Q: You write that “criminal law remains as one of the only moral authorities available to describe what society considers to be truly condemnable.” What gives criminal law its moral authority?

Robinson: That is an extremely interesting question on which I’ve actually written a good deal. Criminal law earns its moral authority by publicly committing itself to doing justice above all else. A system that regularly does injustice and regularly fails to do justice is a system that will lose its moral authority with the community and will thereby lose access to the powerful forces of social influence that the law’s earned moral credibility can bring.

It is for just this reason that I have long argued that the criminal justice system must avoid rules and practices that produce systematic injustice or failures of justice. Unfortunately, there are many who have influence in shaping criminal justice rules and practices who are willing to produce regular deviations from justice in order to promote some other goal, be it crime-control, a political or ideological agenda, or some other goal that they see as important.

Q: In what ways does criminal law concern itself not just with tangible harms to people and property but also with intangible harms to institutions and larger societal interests?

Robinson: Certainly, people tend to think first about physical harms to persons or property when they think of criminal law, but the vast majority of offenses in the criminal code concern intangible rather than tangible interests. Counterfeiting, insider trading, and deceptive business practices all concern injuring an intangible societal interest, such as the perceived reliability and fairness of particular economic activity, not causing a tangible harm. Mistreating a dead body, defecating in public, and consensual adult incest with birth control all concern violation of societal norms, not tangible harms.

Q: You write that “generations from now people will look back on our present society and roll their eyes—or scowl in disgust—at something we now criminalize that they have come to see as wholly acceptable or at something we fail to criminalize that they have come to see as highly condemnable.” What is something we now criminalize that will be seen as acceptable or something that might be condemnable that we have failed to criminalize?

Robinson: Well, of course, that’s the challenge. No generation can know for sure what is coming around the historical corner. I’m sure many centuries ago in Europe no one could have imagined a world in which blasphemy was not a crime. They could not see it coming.

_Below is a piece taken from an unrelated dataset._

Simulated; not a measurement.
{"formula": "Sr8AgSn2", "space_group": "C2/m", "property": "relaxed structure and formation energy", "method": {"name": "r²SCAN", "program": "dft", "known_error": "On alloys and other crystals with few anions or none in our tests, it missed measured formation enthalpies by 0.05 eV per atom and volumes by 1.5% on average. Its competing phases and elements may have used any of our builds. Put on one zero, their energies agreed within 0.13 meV per atom in nine of ten, but about one magnetic run in fifty ended in another state."}, "notes": ["A learned potential took the relaxation's first steps, and DFT finished it. No distortion of lower symmetry was looked for, except any that an order of spins or orbitals brings, so the crystal may be unstable against one.", "The values with spin–orbit coupling rest on a further run, with no atom moved and the spins started along c. All the others leave it out.", "The hull is built from a list of measured and predicted phases of these elements, in the same method. Most of those were relaxed by a learned potential and then loosely by DFT, which in a few left the potential's cell as it was.", "In our tests the cohesive energies of 22 transition metals missed by 0.4 eV per atom on average, and a compound carries its elements' errors in proportion.", "The states at the Fermi level are averaged over about 0.1 eV.", "A label such as Sr1 counts that element's sites, in the structure's order.", "The formation energy is relative to fcc Sr (ferromagnetic in r²SCAN, unlike the real metal; the moments lower that metal by about 8 meV per Sr atom), fcc Ag and grey Sn.", "Our list of phases has no other structure of this formula, so none was compared.", "r²SCAN puts grey tin, the reference for Sn, about 0.1 eV per atom too far below white tin, the metal (against the real difference in Mehl et al., arXiv:2010.07168). So a metal's formation energy can be about 0.1 eV too high for each Sn atom, as our fit to measured intermetallics also finds, with a wide scatter. That changes its energy above the hull only where elemental Sn is a competing phase."], "caution": "Some of these results are doubtful; see the notes after them.", "structure": {"cell": {"a": 21.086, "b": 5.535, "c": 7.849, "beta": 104.15}, "sites": [["Sr", "4i", 0.0932, 0, 0.4432], ["Sr", "4i", 0.1598, 0, 0.9629], ["Sr", "4i", 0.2884, 0, 0.6891], ["Sr", "4i", 0.4671, 0, 0.206], ["Ag", "2a", 0, 0, 0], ["Sn", "4i", 0.3092, 0, 0.2772]], "relaxed_in": "r²SCAN", "before_relaxation": {"source": "a calculated one from the Alexandria database", "space_group": "C2/m", "cell": {"a": 20.866, "b": 5.63, "c": 7.857, "beta": 105.38}, "sites": [["Sr", "4i", 0.0954, 0, 0.4377], ["Sr", "4i", 0.1593, 0, 0.9581], ["Sr", "4i", 0.2906, 0, 0.6941], ["Sr", "4i", 0.4682, 0, 0.2097], ["Ag", "2a", 0, 0, 0], ["Sn", "4i", 0.3093, 0, 0.2801]]}}, "values": {"formation_energy_eV_per_atom": -0.4, "energy_above_hull_meV_per_atom": 64, "cohesive_energy_eV_per_atom": 2.56, "band_gap_eV": 0.0, "states_at_fermi_level_per_eV_per_atom": 0.36, "unenhanced_sommerfeld_coefficient_mJ_per_K2_per_mol_of_atoms": 0.86, "density_g_per_cm3": 3.91, "volume_Å3_per_atom": 40.38, "magnetic_order": "ferromagnetic", "kind_of_order_is_decided_in_this_method": false, "net_moment_μB_per_formula_unit": 1.48, "formation_energy_with_spin_orbit_eV_per_atom": -0.401, "band_gap_with_spin_orbit_eV": 0.0, "states_at_fermi_level_with_spin_orbit_per_eV_per_atom": 0.36, "dimensions_of_bonding": 3, "is_polar": false, "nearest_neighbours_Å": {"Sr–Ag": 3.36, "Sr–Sn": 3.37}, "neighbours": {"Sr1": "1 Ag at 3.55 Å, 2 Sn at 3.81 Å and 10 Sr at 3.97 to 4.33 Å", "Sr2": "1 Ag at 3.45 Å, 3 Sn (1 at 3.49 and 2 at 3.50 Å) and 7 Sr (5 at 3.85, 1 at 3.98 and 1 at 4.33 Å)", "Sr3": "3 Sn (1 at 3.37 and 2 at 3.50 Å) and 8 Sr at 3.85 to 4.10 Å", "Sr4": "2 Ag at 3.36 Å, 1 Sn at 3.51 Å and 7 Sr at 3.82 to 4.31 Å", "Ag": "8 Sr (4 at 3.36, 2 at 3.45 and 2 at 3.55 Å) [cube]", "Sn": "9 Sr at 3.37 to 3.81 Å [1 more Sr at 4.53 Å]"}, "lowest_mixture_of_other_formulas": [{"formula": "Sr2Sn", "space_group": "Pnma", "share_of_atoms": 0.545, "formation_energy_eV_per_atom": -0.753, "structure_is_from": "the Materials Project"}, {"formula": "Sr5Ag2", "space_group": "C2/c", "share_of_atoms": 0.318, "formation_energy_eV_per_atom": -0.168, "structure_is_from": "Alexandria"}, {"formula": "Sr", "share_of_atoms": 0.136}], "energy_above_that_mixture_meV_per_atom": 64}, "notes_on_the_results": {"notes": ["A rougher run with slight opposed spins ended close enough in energy to parallel spins that those may not be the lowest, so the kind of order isn't decided.", "DFT often gives a metal weak moments that the real one lacks, so this one's may not be real.", "In its magnetic order, a distortion shifts atoms by up to 0.07 Å, which is averaged out in the structure that is given."]}, "run_times": {"relaxation_and_ground_state": ["The learned potential PET-MAD, first guess at the structure, which DFT may not use (11 atoms): 15 s on 4 vCPUs (AMD EPYC).", "r²SCAN single point, 2 runs (11 atoms): 18 s (80 k-points, light settings) and 43 s (24 k-points, spin-polarised) on 4 vCPUs (Intel Xeon).", "r²SCAN single point, 8 runs (11 atoms, 80 k-points, spin-polarised, light settings): 15 to 89 s each on 16 vCPUs (Intel Xeon), summing to 5.0 min.", "r²SCAN relaxation, 6 runs (11 atoms): from 24 s (200 k-points, 3 steps) to 4.9 min (200 k-points, spin-polarised, 4 steps) on 16 vCPUs (Intel Xeon), summing to 8.2 min.", "r²SCAN single point with band energies (11 atoms, 200 k-points, bands at 172 k-points, spin-polarised): 4.9 min on 16 vCPUs (Intel Xeon).", "r²SCAN single point with density of states (11 atoms, 48 k-points, 384-point k-mesh for the density of states, spin-polarised): 2.5 min on 16 vCPUs (Intel Xeon).", "r²SCAN+SOC single point with density of states (11 atoms, 48 k-points, 384-point k-mesh for the density of states): 5.3 min on 16 vCPUs (Intel Xeon).", "Together these used 7.0 vCPU-hours."]}}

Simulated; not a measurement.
{"formula": "Ba2Pt12Ga7", "space_group": "P-6", "property": "relaxed structure and formation energy", "method": {"name": "r²SCAN", "program": "our DFT code", "known_error": "On alloys and other crystals with few anions or none in our tests, it missed measured formation enthalpies by 0.05 eV per atom and volumes by 1.5% on average. Its competing phases and elements may have used any of our builds. Put on one zero, their energies agreed within 0.13 meV per atom in nine of ten, but about one magnetic run in fifty ended in another state."}, "notes": ["A learned potential took the relaxation's first steps, and DFT finished it. No distortion of lower symmetry was looked for, except any that an order of spins or orbitals brings, so the crystal may be unstable against one.", "The values with spin–orbit coupling rest on a further run, with no atom moved. All the others leave it out. In our tests on six compounds, our DFT code and VASP differed by 0.01 eV per atom on average in the coupling's effect on the formation energy.", "The hull is built from a list of measured and predicted phases of these elements, in the same method. Most of those were relaxed by a learned potential and then loosely by DFT, which in a few left the potential's cell as it was.", "In our tests the cohesive energies of 22 transition metals missed by 0.4 eV per atom on average, and a compound carries its elements' errors in proportion.", "The states at the Fermi level are averaged over about 0.1 eV.", "A label such as Ba1 counts that element's sites, in the structure's order.", "The formation energy is relative to bcc Ba, fcc Pt and α-Ga.", "Our list of phases has no other structure of this formula, so none was compared."], "values": {"formation_energy_eV_per_atom": -0.704, "energy_above_hull_meV_per_atom": 64, "cohesive_energy_eV_per_atom": 5.09, "band_gap_eV": 0.0, "states_at_fermi_level_per_eV_per_atom": 0.4, "unenhanced_sommerfeld_coefficient_mJ_per_K2_per_mol_of_atoms": 0.95, "density_g_per_cm3": 14.01, "volume_Å3_per_atom": 17.52, "magnetic_order": "none", "formation_energy_with_spin_orbit_eV_per_atom": -0.665, "band_gap_with_spin_orbit_eV": 0.0, "states_at_fermi_level_with_spin_orbit_per_eV_per_atom": 0.43, "dimensions_of_bonding": 3, "is_polar": false, "nearest_neighbours_Å": {"Pt–Ga": 2.45, "Ba–Pt": 3.26}, "neighbours": {"Ba1": "12 Pt (6 at 3.37, 3 at 3.39 and 3 at 3.43 Å) and 6 Ga at 3.39 Å", "Ba2": "9 Pt (6 at 3.26 and 3 at 3.61 Å) and 6 Ga at 3.37 Å", "Pt1": "4 Ga (2 at 2.55, 1 at 2.57 and 1 at 2.61 Å), 3 Pt (2 at 2.84 and 1 at 2.92 Å) and 3 Ba (2 at 3.26 and 1 at 3.43 Å)", "Pt2": "4 Ga (1 at 2.45, 1 at 2.53 and 2 at 2.59 Å), 7 Pt at 2.85 to 3.06 Å and 1 Ba at 3.39 Å", "Pt3": "4 Ga (1 at 2.60, 1 at 2.73 and 2 at 2.75 Å), 5 Pt (2 at 2.84, 2 at 2.85 and 1 at 2.88 Å) and 3 Ba (2 at 3.37 and 1 at 3.61 Å)", "Pt4": "5 Ga (1 at 2.52, 2 at 2.67 and 2 at 2.70 Å) and 7 Pt at 2.88 to 3.06 Å", "Ga1": "9 Pt (3 at 2.45 and 6 at 2.70 Å)", "Ga2": "7 Pt at 2.53 to 2.75 Å, 1 Ga at 3.31 Å and 2 Ba at 3.37 Å", "Ga3": "7 Pt at 2.52 to 2.73 Å and 2 Ba at 3.39 Å"}, "lowest_mixture_of_other_formulas": [{"formula": "Ba3Pt11Ga4", "space_group": "C2/m", "share_of_atoms": 0.571, "formation_energy_eV_per_atom": -0.824, "structure_is_from": "our own calculations"}, {"formula": "PtGa", "space_group": "P6_3/mmc", "share_of_atoms": 0.349, "formation_energy_eV_per_atom": -0.708, "structure_is_from": "Alexandria"}, {"formula": "Pt3Ga2", "space_group": "P6_3/mmc", "share_of_atoms": 0.079, "formation_energy_eV_per_atom": -0.632, "structure_is_by_analogy": true}], "energy_above_that_mixture_meV_per_atom": 64}, "structure": {"cell": {"a": 10.115, "c": 4.152}, "sites": [["Ba", "1a", 0, 0, 0], ["Ba", "1d", "1/3", "2/3", 0.5], ["Pt", "3j", 0.138, 0.3863, 0], ["Pt", "3j", 0.3871, 0.1935, 0], ["Pt", "3k", 0.0276, 0.7526, 0.5], ["Pt", "3k", 0.5605, 0.1363, 0.5], ["Ga", "1e", "2/3", "1/3", 0], ["Ga", "3j", 0.038, 0.5791, 0], ["Ga", "3k", 0.2739, 0.0189, 0.5]], "relaxed_in": "r²SCAN", "before_relaxation": {"source": "a calculated one from the Alexandria database", "space_group": "P-6", "cell": {"a": 10.184, "c": 4.211}, "sites": [["Ba", "1a", 0, 0, 0], ["Ba", "1d", "1/3", "2/3", 0.5], ["Pt", "3j", 0.1408, 0.385, 0], ["Pt", "3j", 0.3862, 0.1919, 0], ["Pt", "3k", 0.0257, 0.7511, 0.5], ["Pt", "3k", 0.5618, 0.1373, 0.5], ["Ga", "1e", "2/3", "1/3", 0], ["Ga", "3j", 0.0363, 0.5747, 0], ["Ga", "3k", 0.2735, 0.0173, 0.5]]}}, "notes_on_the_results": {"notes": ["No lower state came from starting with parallel spins."]}, "run_times": {"relaxation_and_ground_state": ["The learned potential PET-MAD, first guess at the structure, which DFT may not use (21 atoms): 11 s on 4 vCPUs (Intel Xeon).", "Our DFT code, r²SCAN single point, 2 runs (21 atoms): 44 s (144 k-points, light settings) and 63 s (54 k-points, spin-polarised) on 4 vCPUs (Intel Xeon).", "Our DFT code, r²SCAN single point, 3 runs (21 atoms): from 21 s (144 k-points, spin-polarised, light settings) to 39 s (300 k-points) on 16 vCPUs (Intel Xeon), summing to 90 s.", "Our DFT code, r²SCAN relaxation (21 atoms, 144 k-points, 5 steps): 15 s on 16 vCPUs (AMD EPYC).", "Our DFT code, r²SCAN single point with band energies (21 atoms, 160 k-points, bands at 109 k-points): 42 s on 16 vCPUs (Intel Xeon).", "Our DFT code, r²SCAN single point with density of states (21 atoms, 63 k-points, 504-point k-mesh for the density of states): 31 s on 16 vCPUs (Intel Xeon).", "Our DFT code, r²SCAN+SOC single point with density of states (21 atoms, 63 k-points, 504-point k-mesh for the density of states): 60 s on 16 vCPUs (AMD EPYC).", "Together these used 71 vCPU-minutes."]}}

Will it turn out that a century from now future generations will see our failure to recognize the equality between human rights and animal rights to be barbaric? There has never been a generation in human history that “got it right”—and there never will be because human society continues to evolve. (This is one of the reasons I think it is shortsighted for our current generation of activists to imagine that they have it exactly right. Their arrogance will appear downright silly at some future time when their own conduct and views are “revealed” as seriously wrongheaded. It is for this same reason that I think it is sad that current activists are often wildly judgmental of past generations, tearing down statues, etc., of historical figures who were simply a product of their times—as if the current crop of activists are not similarly simply a product of their times, which will be discredited soon enough.)